Hertfordshire (Chapter 23)

Loosen your corset and stay

“… I had heard of the Great Bed of Ware but, to be honest, had no idea what it was. For all I knew, it might be a geographical feature lightly disguised as an item of household furniture, like the Great Artesian Basin or the Bog of Allen. It turned out to a bed: a four-poster, lovingly carved, dating back to the late sixteenth century, which was used by a succession of Ware coaching inns as a selling point, being somewhat warmer than the banks of the Lea for a twosome and not out of the question for an orgy. Both Shakespeare and Ben Jonson gave it a mention, in what one takes to be examples of the mucky topical jokes now confined to panto. Allegedly it’s ten feet long and eleven feet wide, and has variously played host to six butchers and their wives, and whole platoons of soldiers. I am not convinced: it does not look that much bigger than the beds provided in up-market American motel rooms. The V&A, boringly, no longer permit the bed to be used for any of its proper purposes. And if the museum ever does decide to unleash this potentially lucrative revenue stream, the bed might be hard put to bear the weight of two modern middle-aged Americans.”

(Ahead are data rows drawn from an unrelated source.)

tetragonal ZnIr5Mg2B2 in P4/mbm, #127 was studied in DFT (r2SCAN), where its a-axis lattice constant equals 9.394 Å and its lattice parameter c equals 2.916 Å.
Within DFT (r2SCAN), tetragonal GaMgBa in P4/nmm, #129 is found to have an a-axis lattice constant of 4.773 Å and a lattice parameter c of 8.044 Å.
Within r2SCAN+D3(BJ), the point defect Sn_P in monoclinic AlPSe3 in C2/m, #12 (substituted fraction x = 1/6) is found to have an a-axis lattice constant of 17.60 Å, a unit cell dimension b of 3.503 Å, a lattice parameter c of 9.493 Å, a ⟨dNN⟩ (dopant site, 3-fold coordination) of 2.676 Å and a change in cell volume per atom of 0.164 %.
The point defect Al_B in monoclinic ScLi3B2O6 in P21/c, #14 (substituted fraction x = 1/8) was studied in hybrid DFT (HSE06), where its a-axis lattice constant equals 4.818 Å, its unit cell dimension b equals 5.917 Å, its lattice parameter c equals 9.470 Å, its ⟨dNN⟩ (dopant site, 3-fold coordination) equals 1.713 Å and its change in cell volume per atom equals 1.967 %.
The point defect Ti_Ta in tetragonal AlTa4Si in I422, #97 (substituted fraction x = 1/16) was studied in DFT (r2SCAN), where its a-axis lattice constant equals 6.249 Å, its lattice parameter c equals 5.064 Å, its ⟨dNN⟩ (dopant site, 15-fold coordination) equals 3.040 Å and its change in cell volume per atom equals -0.202 %.
The point defect Ga_Ge in rhombohedral Zn2GeO4 in R-3, #148 (substituted fraction x = 1/6) was studied in DFT (r2SCAN), where its a-axis lattice constant equals 14.24 Å, its lattice parameter c equals 9.517 Å, its ⟨dNN⟩ (dopant site, 4-fold coordination) equals 1.833 Å and its change in cell volume per atom equals 0.199 %.
Within DFT (r2SCAN), Zr substituting for Hf in MgHfBi in I4/mmm (1 in 10) is found to have an a-axis lattice constant of 4.394 Å, a lattice parameter c of 15.06 Å, a ⟨dNN⟩ (dopant site, 12-fold coordination) of 3.147 Å and a change in cell volume per atom of 0.250 %.
Au substituting for Sn in 1T-SnSe2 in P-3m1 (1 in 9) was studied in r2SCAN+rVV10, where its a-axis lattice constant equals 3.881 Å and its ⟨dNN⟩ (dopant site, 6-fold coordination) equals 2.744 Å.
The point defect Sc_Hf in hexagonal HfTe2 in P63mc, #186 (substituted fraction x = 1/8) was studied in r2SCAN+D3(BJ), where its a-axis lattice constant equals 3.975 Å, its lattice parameter c equals 13.66 Å, its ⟨dNN⟩ (dopant site, 6-fold coordination) equals 2.897 Å and its change in cell volume per atom equals -0.410 %.
Within DFT (r2SCAN), Ag substituting for Au in B11 TiAu in P4/nmm (1 in 16) is found to have an a-axis lattice constant of 3.319 Å, a lattice parameter c of 6.109 Å, a ⟨dNN⟩ (dopant site, 14-fold coordination) of 2.988 Å and a change in cell volume per atom of -0.020 %.
Experiment gives PtTe2 (P-3m1) a = 4.01, c = 5.201 Å (CdI2 type). Within DFT (PBEsol), moncheite (PtTe2) is found to have an a-axis lattice constant of 4.045 Å and a lattice parameter c of 5.149 Å.
Within DFT (r2SCAN), rhombohedral Ga6Ge5 in R-3c, #167 is found to have an a-axis lattice constant of 11.50 Å and a lattice parameter c of 11.60 Å.
S substituting for Te (site 3 of 3) in Zr5Te6 in P-3m1 (1 in 18) was studied in DFT (r2SCAN), where its a-axis lattice constant equals 11.79 Å, its lattice parameter c equals 7.110 Å, its ⟨dNN⟩ (dopant site, 5-fold coordination) equals 2.739 Å and its change in cell volume per atom equals -1.226 %.
Within DFT (r2SCAN), tetragonal Al2Ti2Hf in P4/mbm, #127 is found to have an a-axis lattice constant of 7.407 Å, a lattice parameter c of 3.203 Å, a crystal density of 6.202 g/cm^3, a mean NN distance of 2.677 Å and a smallest interatomic separation of 2.567 Å.
Within DFT (PBEsol), tetragonal ZnPt4Fe in P4/mmm, #123 is found to have an a-axis lattice constant of 2.738 Å, a lattice parameter c of 11.30 Å, a crystal density of 17.67 g/cm^3, a mean NN distance of 2.639 Å and a smallest interatomic separation of 2.626 Å.
Within hybrid DFT (HSE06), orthorhombic BiLuO3 in Pnma, #62 is found to have an a-axis lattice constant of 6.143 Å, a unit cell dimension b of 8.288 Å, a lattice parameter c of 5.683 Å, a crystal density of 9.917 g/cm^3, a mean NN distance of 2.189 Å and a smallest interatomic separation of 2.155 Å.
Within DFT (r2SCAN), the point defect P_Te in orthorhombic ScTeSe in Cmcm, #63 (12.5% P doping) is found to have an a-axis lattice constant of 4.033 Å, a unit cell dimension b of 14.63 Å, a lattice parameter c of 5.390 Å, a ⟨dNN⟩ (dopant site, 4-fold coordination) of 2.663 Å and a change in cell volume per atom of -2.182 %.
Within DFT (r2SCAN), the point defect O_N in orthorhombic In4NP3 in Pmm2, #25 (substituted fraction x = 1/4) is found to have an a-axis lattice constant of 4.049 Å, a unit cell dimension b of 8.099 Å, a lattice parameter c of 5.605 Å, a ⟨dNN⟩ (dopant site, 4-fold coordination) of 2.328 Å and a change in cell volume per atom of 0.675 %.
Within DFT (r2SCAN), cubic Ir7V in Fm-3m, #225 is found to have an a-axis lattice constant of 7.654 Å.
Within DFT (r2SCAN), Zr substituting for Hf in HfTi3Si2C6 in P3m1 (1 in 4) is found to have an a-axis lattice constant of 3.288 Å, a lattice parameter c of 16.20 Å, a ⟨dNN⟩ (dopant site, 4-fold coordination) of 2.139 Å and a change in cell volume per atom of 0.168 %.
The point defect In_Sn (6-fold site) in monoclinic Sn3F8 in P21/c, #14 (substituted fraction x = 1/12) was studied in r2SCAN+rVV10, where its a-axis lattice constant equals 5.033 Å, its unit cell dimension b equals 5.279 Å, its lattice parameter c equals 13.24 Å, its ⟨dNN⟩ (dopant site, 6-fold coordination) equals 2.086 Å and its change in cell volume per atom equals -1.433 %.
As substituting for C (next to 6 Sc) in YScCSe in P-3m1 (1 in 8) was studied in DFT (r2SCAN), where its a-axis lattice constant equals 3.693 Å, its lattice parameter c equals 12.81 Å, its ⟨dNN⟩ (dopant site, 6-fold coordination) equals 2.626 Å and its change in cell volume per atom equals 2.961 %.
Within DFT (PBEsol), tetragonal In2Au in I4/mcm, #140 (remark: doubtful: the k-mesh, or the interpolation on it, may be too coarse) is found to have an a-axis lattice constant of 6.734 Å and a lattice parameter c of 5.719 Å.
The point defect Mn_Ti in monoclinic TiSi2 in C2/c, #15 (substituted fraction x = 1/10) was studied in DFT (r2SCAN), where its a-axis lattice constant equals 3.524 Å, its unit cell dimension b equals 13.45 Å, its lattice parameter c equals 3.565 Å, its ⟨dNN⟩ (dopant site, 10-fold coordination) equals 2.624 Å and its change in cell volume per atom equals -0.570 %.
Within DFT (r2SCAN), the point defect Bi_Te in cubic TlHgKTe in F-43m, #216 (substituted fraction x = 1/8) is found to have an a-axis lattice constant of 8.164 Å, a ⟨dNN⟩ (dopant site, 8-fold coordination) of 3.588 Å and a change in cell volume per atom of -0.378 %.
The point defect B_Pt in cooperite (PtS) (substituted fraction x = 1/16) was studied in DFT (r2SCAN), where its a-axis lattice constant equals 3.470 Å, its lattice parameter c equals 6.074 Å, its ⟨dNN⟩ (dopant site, 4-fold coordination) equals 2.105 Å and its change in cell volume per atom equals -2.076 %.
Within DFT (r2SCAN), the point defect Li_Si in tetragonal Ni2HfSi2 in I4/mmm, #139 (25% Li doping) is found to have an a-axis lattice constant of 3.715 Å, a lattice parameter c of 9.602 Å, a ⟨dNN⟩ (dopant site, 5-fold coordination) of 2.249 Å and a change in cell volume per atom of -0.701 %.
Within DFT (r2SCAN), trigonal RuTiP in P31m, #157 is found to have an a-axis lattice constant of 6.222 Å and a lattice parameter c of 3.664 Å.
Within DFT (r2SCAN), the point defect Au_Pd (site 2 of 4) in tetragonal BiCu2Pd9 in P4/mmm, #123 (substituted fraction x = 1/18) is found to have an a-axis lattice constant of 4.002 Å, a lattice parameter c of 11.45 Å, a ⟨dNN⟩ (dopant site, 12-fold coordination) of 2.756 Å and a change in cell volume per atom of 0.721 %.
The point defect Mg_Ru in WC-type RuB (substituted fraction x = 1/18) was studied in DFT (r2SCAN), where its a-axis lattice constant equals 2.869 Å, its lattice parameter c equals 2.849 Å, its ⟨dNN⟩ (dopant site, 6-fold coordination) equals 2.284 Å and its change in cell volume per atom equals 0.989 %.
The point defect Mg_W in orthorhombic WO3 in Pbcn, #60 (substituted fraction x = 1/8) was studied in DFT (r2SCAN), where its a-axis lattice constant equals 7.893 Å, its unit cell dimension b equals 7.424 Å, its lattice parameter c equals 7.496 Å, its ⟨dNN⟩ (dopant site, 6-fold coordination) equals 2.001 Å and its change in cell volume per atom equals 0.801 %.
Within DFT (r2SCAN), the point defect Bi_Sn in hexagonal SnTaSe2 in P-6m2, #187 (substituted fraction x = 1/9) is found to have an a-axis lattice constant of 3.444 Å, a lattice parameter c of 9.254 Å, a ⟨dNN⟩ (dopant site, 2-fold coordination) of 2.977 Å and a change in cell volume per atom of 0.587 %.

Huntingdonshire (Chapter 10)

Buckethead and Puddingface

“… Very flat, Huntingdonshire: itsy-bitsy hills, big arable fields, hardly any hedgerows. It was probably the most invisible county — Rutland at least having a reputation — even in the days when it was officially a county. In the north it shades into Fenland and there is a village called Ramsey Heights, which must be some kind of joke, like the little Don Estelle character in It Ain’t Half Hot Mum being known as Lofty. … The county probably has Britain’s lowest point, amid the birches at Holme Fen, about nine feet below sea level. Holme Fen Posts, which measure how the peat has shrunk since the Fens were drained, is usually cited as the spot. But there is no marker, no flags, no one taking selfies to celebrate the achievement of their descent. Huntingdonshire doesn’t make a fuss. Also, one deep winter pothole and there would probably be a new lowest point.”

Kent (Chapter 16)

Location, location

“… There are Kentishmen, born west of the River Medway, and men of Kent, born to the east. The division hardly ranks alongside Sunnis and Shias and is not a staple of conversation, even on the cricket grounds, though I heard a story of two missionaries bickering about the subject in the Solomon Islands, to the bemusement of the locals. It is somewhat confusing, since the Medway wanders around more than most rivers and in the upper reaches flows south-north, north-south and all sorts. In Tonbridge it flows in several channels at once. The Medway is a practical modern division too, since to the east commuting to London becomes a decidedly optimistic enterprise: the railways of Kent have always been notorious, a situation only marginally alleviated by the new fast trains into St Pancras. And man of Kent is more emphatic, implying someone truly belonging to the county. Kentish sounds altogether more half-hearted. There is an Association of Kentish Men and Men of Kent, with eighteen branches that do good works and are open also to Fair Maids of Kent and Kentish Maids, and no doubt Unfair Maids, Fair Unmaids and indeed anyone else with the slightest Kent connection.”

Lancashire (Chapter 20)

Oh Ena, where art thou?

“… I arrived as a student in Manchester in the autumn of 1969. In pole position on Market Street, right next to Piccadilly, there was a UCP restaurant, then ubiquitous in Lancashire. It stood for United Cattle Products, which meant it sold tripe and the like. Mancunian kids’ joke of that era: If UCP on it, don’t eat the tripe. My advice, after a single visit: don’t eat the tripe. The centre of Manchester still had a coal mine, the Bradford pit. There were backstreets that could not have changed much since Victoria’s reign, like Tib Street, which was full of little pet shops … Manchester was no longer particularly smoky but it was grubby and, outside a few oases like the Guardian office and the Portico Library, rough. The only twenty-four-hour scene was at the Kardomah Café in Albert Square. There was no Chinatown; gay activity was very covert. And it rained; it really did. It hardly ever poured. It was something more than drizzle. It rained with a soft relentlessness. Imagine a toddler drumming their fingers playfully on your head for three years.”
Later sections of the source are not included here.